Harry Hall started Colori in 2018 after trading an old truck for a load of grapes, which sounds less like a business plan and more like the opening scene of a bad coming-of-age novel. If it were a business plan, it wasn’t a particularly smart one for Paso Robles. No Cabernet Sauvignon, no gobby “Red Blend” but a bunch of wacky Italian grape varieties that’ll buy Harry’s way into heaven. Loud wines, with lots of personality. Sangiovese, Teroldego, Nebbiolo. Carbonic fermentations, native yeast ferments, rosés with flavor, not “we’re just like Provence” wines, paler than Conan O’Brien. These are wines so good you’ll drink them up before the second plate of pasta hits the table.
That is really the whole point of Colori. Not trophy wines. Not collector bait. Wines for drinking. Wines for food. Wines with enough acidity to wake you up and enough soul to keep you interested. The Carbonic Teroldego comes on like blackberry soda spiked with pepper and violets. The Rosé of Sangiovese tastes like somebody dropped wild strawberries into a cold stream and handed you the bottle before the trout realized that they’d go well with it.

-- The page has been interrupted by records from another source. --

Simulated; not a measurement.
{"formula": "Nb2MnGa3", "space_group": "R-3m", "property": "magnetic ground state among collinear orders", "method": {"name": "r²SCAN", "program": "dft", "known_error": "On metals of V to Ni other than oxides and halides in our tests, it told rightly whether a magnet has a net moment or is an antiferromagnet in 82 of 96, made strong magnets' net moments 14% too large on average, and gave moments to 13 of 22 that have no magnetic order. Its competing phases and elements may have used any of our builds. Put on one zero, their energies agreed within 0.13 meV per atom in nine of ten, but about one magnetic run in fifty ended in another state."}, "notes": ["The moments are spins alone, and a site's is that within a sphere whose radius is about 0.4 of its atom's shortest bond.", "Plain r²SCAN's moments in the antiferromagnetic metals that we tested were about right where the measured ones are large, but 1 to 2 μB too high where those are about 2 μB or less. Plain r²SCAN also gives moments, small or large, to many metals that have no magnetic order."], "caution": "Some of these results are doubtful; see the notes after them.", "structure": {"cell": {"a": 5.094, "c": 12.193}, "sites": [["Nb", "6c", 0, 0, 0.3754], ["Mn", "3a", 0, 0, 0], ["Ga", "9d", 0.5, 0, 0.5]], "relaxed_in": "r²SCAN", "starting_structure": "a calculated one from the Alexandria database"}, "values": {"magnetic_order": "antiferromagnetic", "kind_of_order_is_decided_in_this_method": true, "net_moment_μB_per_formula_unit": 0.0, "site_moments_μB": {"Nb": [0.07, -0.07], "Mn": [3.18, -3.18]}, "list_of_orders": [{"order": "the ground state's order (spins opposed in 1/6 of the Mn–Mn pairs at 5.01 Å)", "energy_meV_per_magnetic_atom": -1.2}, {"order": "parallel spins", "energy_meV_per_magnetic_atom": 0}, {"order": "spins opposed in 2/3 of the Mn–Mn pairs at 5.01 Å", "energy_meV_per_magnetic_atom": 33}, {"order": "spins opposed in 1/3 of the Mn–Mn pairs at 5.01 Å", "energy_meV_per_magnetic_atom": 40}, {"order": "spins opposed in all of the Mn–Mn pairs at 5.01 Å", "energy_meV_per_magnetic_atom": 134}]}, "ground_state": {"method": "r²SCAN", "program": "dft", "energy_above_hull_meV_per_atom": 13}, "notes_on_the_results": {"notes": ["By their coarse meshes of k-points, the list's energies can be several meV off.", "Spins are opposed in 1/6 of the Mn–Mn pairs at 5.02 Å and in 1/3 at 5.09 Å. The spins form (101) layers 4.1 Å apart, two up and two down.", "This is the lowest state found from five collinear starts. The list's distances and energies, per Mn, are from rougher runs with fewer k-points, on the structure relaxed from parallel spins. With the two compared states relaxed and with the full k-points, this state lies 5.0 meV per Mn below parallel spins."]}}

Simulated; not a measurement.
{"formula": "Cu2MgSiSe4", "space_group": "Pmn2_1", "property": "doping limits", "method": {"name": "r²SCAN supercells of the charged native defects, at one k-point, corrected for their size, and set against HSE06's band edges, with the energies of some that come near setting a limit from a larger supercell of 160 atoms", "program": "VASP 6.6.1, with our DFT code for the band edges and the permittivity, and pydefect 0.10.1 for the correction", "known_error": "Where two crystals' limits differed by 0.75 eV or more, the one with the lower value had reached the higher measured carrier density in 26 of 26 p-type pairs, mostly against three oxides, and 36 of 47 n-type ones, and in wide gaps the limits can be too hopeful by 0.7 eV or more."}, "notes": ["The limits are from vacancies of Cu, Mg, Si and Se; the vacancy of a whole SiSe₄ ion; interstitial Cu, Mg, Si and Se; the antisites Se on Cu, Se on Mg, Se on Si, Cu on Se, Mg on Se, Mg on Cu, Si on Cu, Si on Mg, Cu on Mg, Cu on Si, Mg on Si and Si on Se. Net charges are in brackets, with any spin. With its electrons paired, each is taken at its usual charges, or, if it has none, at growing charges of both signs, up to one that is too great for it, and beyond 4 only as far as its ions' full charges lead. Unpaired electrons are tried where one of those states has a level for them. A listed state needn't be the defect's stable one anywhere in the gap, and at a high charge may include carriers that the host traps beside it. No molecular ion was calculated as an interstitial. The supercell has 64 atoms, and its images lie 12.3 Å apart. There, at one mean-value k-point, away from Γ, VASP relaxed 167 defect structures with PBEsol, and then, with r²SCAN, each defect's best at each charge that it held. A relaxation stops, often at its first step in the second functional, once it is predicted to gain under 4 meV more in the first or 8 meV in the second, and that gain is counted. One that runs out of steps may have up to 50 meV left. The size correction (after Kumagai and Oba) uses a static permittivity of 8.8 to 9.3 by axis.", "A limit is the Fermi level at which the first of these native defects costs nothing, and says nothing of whether a dopant dissolves or is shallow.", "The remaining notes are on the crystal's structure and ground state.", "r²SCAN puts Cu's and Ag's filled d levels too high, so such a compound's gap is typically 0.6 to 1.1 eV too narrow, and can close."], "structure": {"cell": {"a": 7.955, "b": 6.782, "c": 6.514}, "sites": [["Cu", "4b", 0.2474, 0.177, 0], ["Mg", "2a", 0, 0.3461, 0.4889], ["Si", "2a", 0, 0.6764, 0.9913], ["Se", "2a", 0, 0.3533, 0.8868], ["Se", "2a", 0, 0.6967, 0.344], ["Se", "4b", 0.2315, 0.8409, 0.8678]], "relaxed_in": "r²SCAN", "starting_structure": "a measured one from the Crystallography Open Database"}, "values": {"host_band_gap_eV": 2.1, "p_type_limit_above_valence_band_eV": 0.09, "n_type_limit_below_conduction_band_eV": 1.26, "growth_for_these_limits": "the best for each doping"}, "ground_state": {"method": "r²SCAN", "program": "our DFT code", "energy_above_hull_meV_per_atom": 14, "magnetic_order": "none"}, "notes_on_the_results": {"notes": ["Aligned by the mean electrostatic potential, HSE06's valence-band top lies 0.65 eV below r²SCAN's, and its conduction-band bottom 0.11 eV above r²SCAN's, whose gap is 1.34 eV with the supercell's settings. The chemical potentials are bounded by the crystal's competing phases, calculated in our DFT code with r²SCAN at 0 K. Any lower form of its own formula is ignored. These energies put the crystal 14 meV per atom above its competing phases of other formulas, which is within the functional's error, so it is taken as level with them, which narrows the chemical potentials' range or fixes them.", "With r²SCAN, VASP also relaxed the defects that come within 0.2 eV of setting a limit in a larger supercell, of 160 atoms whose images lie 15.9 Å apart, and corrected them likewise. That changed their energies by 0.00 eV for Mg on Cu (+), −0.02 eV for Cu on Mg (−) and 0.00 eV for the Cu vacancy (−). The results include those changes, while the structures and the other defects' energies are the first cell's. The first cell alone gave a p-type limit of 0.09 eV and an n-type limit of 1.24 eV. In our tests, doubling the cell once more moved such defects' pinning levels by 0.03 eV on average, either way, and by 0.16 at most.", "p-type limit: 0.09 eV, counted from the valence-band top into the gap. With the Fermi level there, Mg on Cu (+) costs nothing. By HSE06's edges that is too near the edge to tell whether p-type doping is hindered. This is with chemical potentials, counted from the elements at 0 K, of 0.00 eV for Cu, −2.36 eV for Mg, −0.53 eV for Si and −0.59 eV for Se, in equilibrium with elemental Cu, solid Cu₃SiSe₄ from OQMD, solid Mg₂SiSe₄ from the Materials Project and solid MgSe from the Materials Project. The limit depends on how stable solid Cu₃SiSe₄ really is, for which only a predicted structure was used.", "In that growth, with the Fermi level at the valence-band top, the formation energies, in the order in which the donors would pin it, are −0.09 eV for Mg on Cu (+), 0.70 eV for Si on Mg (2+), 0.51 eV for interstitial Cu (+), 1.72 eV for Si on Cu (3+), 1.18 eV for interstitial Mg (2+), 1.93 eV for Si on Cu (2+, spin 1/2), 4.13 eV for the SiSe₄ vacancy (4+), 2.14 eV for interstitial Si (2+), 1.28 eV for Si on Mg (+, spin 1/2), 2.94 eV for the Se vacancy (2+), 3.14 eV for Mg on Se (2+), 1.95 eV for Cu on Se (+), 2.16 eV for the Se vacancy (+, spin 1/2), 2.25 eV for Se on Cu (+), 2.58 eV for interstitial Mg (+, spin 1/2), 3.14 eV for interstitial Si (+, spin 1/2) and 4.31 eV for Mg on Se (+, spin 1/2). Where a defect costs more at a greater charge, by these energies it never takes that charge with the Fermi level in the gap. Mg on Cu (+) has 4 Se at 2.53 to 2.55 Å, where Cu had 4 Se at 2.40 to 2.44 Å.", "n-type limit: 1.26 eV, counted from the conduction-band bottom into the gap. With the Fermi level there, Cu on Mg (−) costs nothing. This is with chemical potentials, counted from the elements at 0 K, of 0.00 eV for Cu, −2.36 eV for Mg, −0.40 eV for Si and −0.62 eV for Se, in equilibrium with elemental Cu, solid Cu₃SiSe₄ from OQMD, solid Mg₂SiSe₄ from the Materials Project and solid Cu₄Si from our own calculations. The limit depends on how stable solid Cu₃SiSe₄ really is, for which only a predicted structure was used.", "In that growth, with the Fermi level at the conduction-band bottom, the formation energies, in the order in which the acceptors would pin it, are −1.26 eV for Cu on Mg (−), −1.07 eV for the Cu vacancy (−), −1.68 eV for the Mg vacancy (2−), −0.84 eV for Mg on Si (2−), −0.48 eV for Cu on Si (2−, spin 1/2), −0.46 eV for Cu on Si (3−), 0.64 eV for the Si vacancy (3−, spin 1/2), 0.90 eV for the Si vacancy (4−), 0.49 eV for Se on Mg (2−), 0.92 eV for Se on Mg (3−, spin 1/2), 1.39 eV for Se on Mg (4−), 1.47 eV for Si on Se (2−), 1.49 eV for interstitial Se (2−), 0.75 eV for Mg on Si (−, spin 1/2), 2.33 eV for interstitial Se (3−, spin 1/2), 1.71 eV for the Se vacancy (2−), 2.57 eV for Cu on Se (3−), 1.24 eV for Se on Mg (−, spin 1/2), 5.39 eV for Mg on Se (4−), 2.89 eV for Cu on Se (2−, spin 1/2), 1.87 eV for Si on Se (−, spin 1/2), 1.90 eV for the Se vacancy (−, spin 1/2), 2.00 eV for Cu on Se (−), 4.39 eV for Mg on Se (2−), 2.21 eV for interstitial Se (−, spin 1/2) and 5.03 eV for Mg on Se (−, spin 1/2). Where a defect costs more at a greater charge, by these energies it never takes that charge with the Fermi level in the gap. Cu on Mg (−) has 4 Se at 2.42 to 2.48 Å, where Mg had 4 Se at 2.56 to 2.61 Å.", "Interstitial Si (4+), interstitial Si (3+), Se on Cu (3+), Se on Cu (2+), Se on Mg (2+), Se on Mg (+), Se on Si (2+), Se on Si (+), Cu on Se (3+), Cu on Se (2+), Mg on Se (4+), Mg on Se (3+) and the Mg vacancy (−) are left out, since each doesn't hold that charge here, and takes electrons from the valence band or from distant atoms. Mg on Se (3−) is left out, since it doesn't hold that charge here, and gives electrons to the conduction band or to distant atoms. Whether a defect holds a charge was tested only in PBEsol or r²SCAN, so a state that is left out might be held with the Fermi level between r²SCAN's band edge and HSE06's. The p-type limit lies beyond r²SCAN's own band edge, so such a state could pin the Fermi level sooner. A hole or an electron in a wide orbital that is made of a band's own states is taken to move with that band's edge from r²SCAN to HSE06. The formation energies above include that change, which is 1.30 eV for the Se vacancy (2+) and 0.65 eV for Mg on Si (−, spin 1/2)."]}, "run_times": {"this_property": ["Our DFT code, r²SCAN single point (16 atoms, 36 k-points): 23 s on 4 vCPUs (AMD EPYC).", "Our DFT code, HSE06 single point with band energies (16 atoms, 54 k-points, bands at 5 k-points): 5.0 min on 16 vCPUs (AMD EPYC).", "Our DFT code, r²SCAN single point with band energies (16 atoms, 54 k-points, bands at 4 k-points): 20 s on 4 vCPUs (AMD EPYC).", "Our DFT code, r²SCAN DFPT Γ-point phonons, permittivity and Born charges with their ground state (16 atoms, 72 k-points, further k-points of its own for the field's response): 10 min on 4 vCPUs (Intel Xeon 6975P-C).", "pydefect, finite-size charge corrections, 213 runs: 2 to 5 s each on 4 vCPUs, summing to 10 min.", "Its runs, timed or not, include those on the perfect crystal, and any on an element, but not those behind its hull of competing phases."]}}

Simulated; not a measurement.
{"formula": "C9H11O3N", "space_group": "P1", "property": "effective masses", "method": {"name": "r²SCAN+rVV10 without spin–orbit coupling or phonons, as the bare bands' conductivity masses, averaged over each edge's carriers at 300 K", "program": "The DFT code and BoltzTraP2 26.3.1"}, "notes": ["A carrier's mass is the harmonic mean over directions.", "The distance to the next band is the least at one k-point, among the states within 0.1 eV of the edge.", "Values are capped at 50 mₑ. A heavier mass is only rough, and the interpolation's noise can make it far too light.", "Coordinates of k are in the reciprocal axes of the conventional cell.", "The remaining notes are on the crystal's structure and ground state.", "In a crystal of molecules, the gap in r²SCAN+rVV10 was typically 35 to 45% narrower than by G₀W₀ in our tests."], "caution": "Some of these results are doubtful; see the notes after them.", "structure": {"cell": {"a": 4.741, "b": 6.445, "c": 7.276, "alpha": 92.09, "beta": 105.5, "gamma": 95.79}, "sites": [["C", "1a", 0, 0, 0], ["C", "1a", -0.0072, 0.6215, 0.9376], ["C", "1a", 0.0556, 0.2976, 0.4709], ["C", "1a", 0.0962, 0.0715, 0.2089], ["C", "1a", 0.2876, 0.2108, 0.596], ["C", "1a", 0.321, 0.9828, 0.334], ["C", "1a", 0.4151, 0.0516, 0.5261], ["C", "1a", 0.7282, 0.5585, 0.4318], ["C", "1a", 0.9623, 0.2285, 0.2788], ["H", "1a", 0.1885, 0.0078, 0.9405], ["H", "1a", 0.3051, 0.4054, 0.8146], ["H", "1a", 0.427, 0.8626, 0.2793], ["H", "1a", 0.5965, 0.9879, 0.6231], ["H", "1a", 0.5404, 0.4526, 0.3467], ["H", "1a", 0.6392, 0.7571, 0.9602], ["H", "1a", 0.6534, 0.6611, 0.5265], ["H", "1a", 0.7825, 0.2945, 0.1825], ["H", "1a", 0.8292, 0.6515, 0.3381], ["H", "1a", 0.8454, 0.1014, 0.9215], ["H", "1a", 0.8462, 0.4743, 0.9055], ["O", "1a", 0.2584, 0.6266, 0.9447], ["O", "1a", 0.3925, 0.2807, 0.782], ["O", "1a", 0.9408, 0.4481, 0.5537], ["N", "1a", 0.8558, 0.7857, 0.9628]], "relaxed_in": "r²SCAN+rVV10", "starting_structure": "a measured one from the Crystallography Open Database"}, "values": {"electron_mass_mₑ": 2.8, "electron_masses_by_direction_mₑ": {"at 30° from the normal to the bc plane": 1.8, "at 3° from [11−1]": 2.3, "at 11° from [111]": 11}, "electron_density_of_states_mass_mₑ": 3.9, "effective_density_of_conduction_states_at_300_K_per_cm3": 1.9e+20, "conduction_bottom_at": "zone-boundary point k = (0, 0.5, 0)", "distance_to_the_next_conduction_band_eV": 0.19, "hole_mass_mₑ": 13, "hole_masses_by_direction_mₑ": {"at 3° from b": 5.2, "at 15° from the normal to the ab plane": 43, "at 16° from a": "over 50"}, "hole_density_of_states_mass_mₑ": 16, "effective_density_of_valence_states_at_300_K_per_cm3": 1.6e+21, "valence_top_at": "zone-boundary point k = (−0.5, 0.5, 0.5)", "distance_to_the_next_valence_band_eV": 0.78}, "ground_state": {"method": "r²SCAN+rVV10", "program": "dft", "energy_above_hull_meV_per_atom": 194, "magnetic_order": "none"}, "notes_on_the_results": {"notes": ["Holes, whose edge lies at the zone-boundary point k = (−0.5, 0.5, 0.5): 5.15 mₑ at 3° from b, 42.7 at 15° from the normal to the ab plane and 110 at 16° from a, with a harmonic mean of 13.3. Their density-of-states mass, with all bands and valleys, is 16.2 mₑ. At the edge's own wavevector, the next band lies 0.85 eV lower. Among the states within 0.1 eV of the edge, that vertical distance falls to about 0.78 eV."], "on_the_method": {"known_error": "We have no test on crystals of molecules or on bands as narrow as its holes', whose masses depend strongly on the functional, and whose real carriers often hop as small polarons."}}, "run_times": {"this_property": ["r²SCAN+rVV10 single point with band energies, 6 runs (24 atoms, 45 k-points): from 3 s (bands at 2 k-points) to 21 s (bands at 320 k-points) on 16 vCPUs, summing to 79 s.", "BoltzTraP2, band interpolation and Boltzmann transport (24 atoms, 3 bands, 458 irreducible k-points): 10 s on 4 vCPUs (Intel Xeon).", "Together these used 22 vCPU-minutes."]}}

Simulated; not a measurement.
{"formula": "BaTi(PO4)2", "space_group": "C2/m", "property": "large polarons", "method": {"name": "r²SCAN, by Fröhlich's model and Feynman's solution of it, from the band masses, the Born charges and the vibrations at Γ", "program": "dft", "known_error": "In our tests on six simple semiconductors and halides, the electrons' coupling lay within 20% of the value that follows from measurements in five (listed by Devreese, arXiv:cond-mat/0004497) and was half of it in CuCl (whose measured phonon we took from memory), and holes, edges of d or f bands and compounds of Pb, Bi or Po weren't tested."}, "notes": ["Masses are in electron masses, at the polar phonons' energy from each band edge, and α is the Fröhlich coupling. The model leaves out short-range forces, which can trap a carrier whatever its α.", "Here k is in the reciprocal vectors of the cell that is given.", "The remaining notes are on the crystal's structure and ground state.", "In a wide-gap oxide of Ti, V, Nb, Ta, Mo or W, the gap in r²SCAN is typically 0 to 15% below the measured edge of absorption, by our tests."], "caution": "Some of these results are doubtful; see the notes after them.", "values": {"electron_frohlich_coupling": null, "electron_polaron_binding_meV": null, "electron_polaron_mass_m_e": null, "hole_frohlich_coupling": null, "hole_polaron_binding_meV": null, "hole_polaron_mass_m_e": null, "mean_longitudinal_polar_phonon_meV": 66}, "structure": {"cell": {"a": 8.294, "b": 5.205, "c": 7.739, "beta": 94.32}, "sites": [["Ba", "2a", 0, 0, 0], ["Ti", "2c", 0, 0, 0.5], ["P", "4i", 0.3655, 0, 0.7081], ["O", "4i", 0.2233, 0, 0.5696], ["O", "4i", 0.3158, 0, 0.8922], ["O", "8j", 0.03, 0.2591, 0.3204]], "relaxed_in": "r²SCAN", "starting_structure": "a calculated one from the Materials Project"}, "ground_state": {"method": "r²SCAN", "program": "dft", "energy_above_hull_meV_per_atom": 0, "magnetic_order": "none"}, "notes_on_the_results": {"notes": ["ε∞ is 3.33 and ε₀ is 13.3, and 1/ε∞ − 1/ε₀, as a mean over directions, is 0.224. The longitudinal polar modes that screen most lie between 19 and 144 meV. One mean stands for them only roughly.", "Electrons, at Γ: the conductivity mass is 2.6, and α uses ⟨√m⟩² = 4.0. Summed over the polar modes, α is 6.83, and with a mean phonon of 66 meV the length √(ħ/2mω) is 3.8 Å. The polaron is bound by 519 meV, and its mass is 240. With the band's anisotropy, the coupling is taken to add to the polaron's mass as α = 9.63 would in a round band. By direction and band, the masses run from about 1.2 to 15 or more, so one mass stands for them only roughly. The polaron's binding and mass are unsure, since so strongly coupled a carrier may well trap itself and hop, which a large polaron's model doesn't describe. None of these numbers for the electrons counts as a value, since in r²SCAN another valley at the zone-boundary point k = (1, 0, 0), or a flat stretch of the band, lies within 0.05 eV of their edge, and the model leaves that out.", "Holes, at the zone-boundary point k = (0, 0, 0.5): the conductivity mass is 2.5, and α uses ⟨√m⟩² = 3.2. Summed over the polar modes, α is 6.12, and with a mean phonon of 66 meV the length √(ħ/2mω) is 4.3 Å. The polaron is bound by 451 meV, and its mass is 69. With the band's anisotropy, the coupling is taken to add to the polaron's mass as α = 7.82 would in a round band. By direction and band, the masses run from about 1.3 to 16 or more, so one mass stands for them only roughly. The polaron's binding and mass are unsure, since so strongly coupled a carrier may well trap itself and hop, which a large polaron's model doesn't describe. None of these numbers for the holes counts as a value, since in r²SCAN another valley at the zone-boundary point k = (1, 0, 0), or a flat stretch of the band, lies within 0.05 eV of their edge, and the model leaves that out."]}, "run_times": {"this_property": ["r²SCAN DFPT Γ-point phonons, permittivity and Born charges with their ground state (12 atoms, 63 k-points, further k-points of its own for the field's response): 21 s on 16 vCPUs (AMD EPYC).", "r²SCAN single point with band energies, 2 runs (12 atoms, 63 k-points, bands at 98 k-points): 8 to 10 s each on 16 vCPUs (AMD EPYC).", "r²SCAN single point with band energies, 2 runs (12 atoms, 63 k-points, bands at 5 k-points): 9 s each on 4 vCPUs (AMD EPYC).", "Together these used 12 vCPU-minutes."]}}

Paso Robles has always had a little outlaw energy to it, and Colori fits right into that tradition. Small production, hands stained purple, probably listening to Freddie King (not BB, not Albert) in the cellar while whole clusters bubble away in sealed tanks. It feels less like a winery built in a boardroom and more like one assembled out of instinct, curiosity, and stubborn affection for Italian grapes that most Californians still cannot pronounce correctly.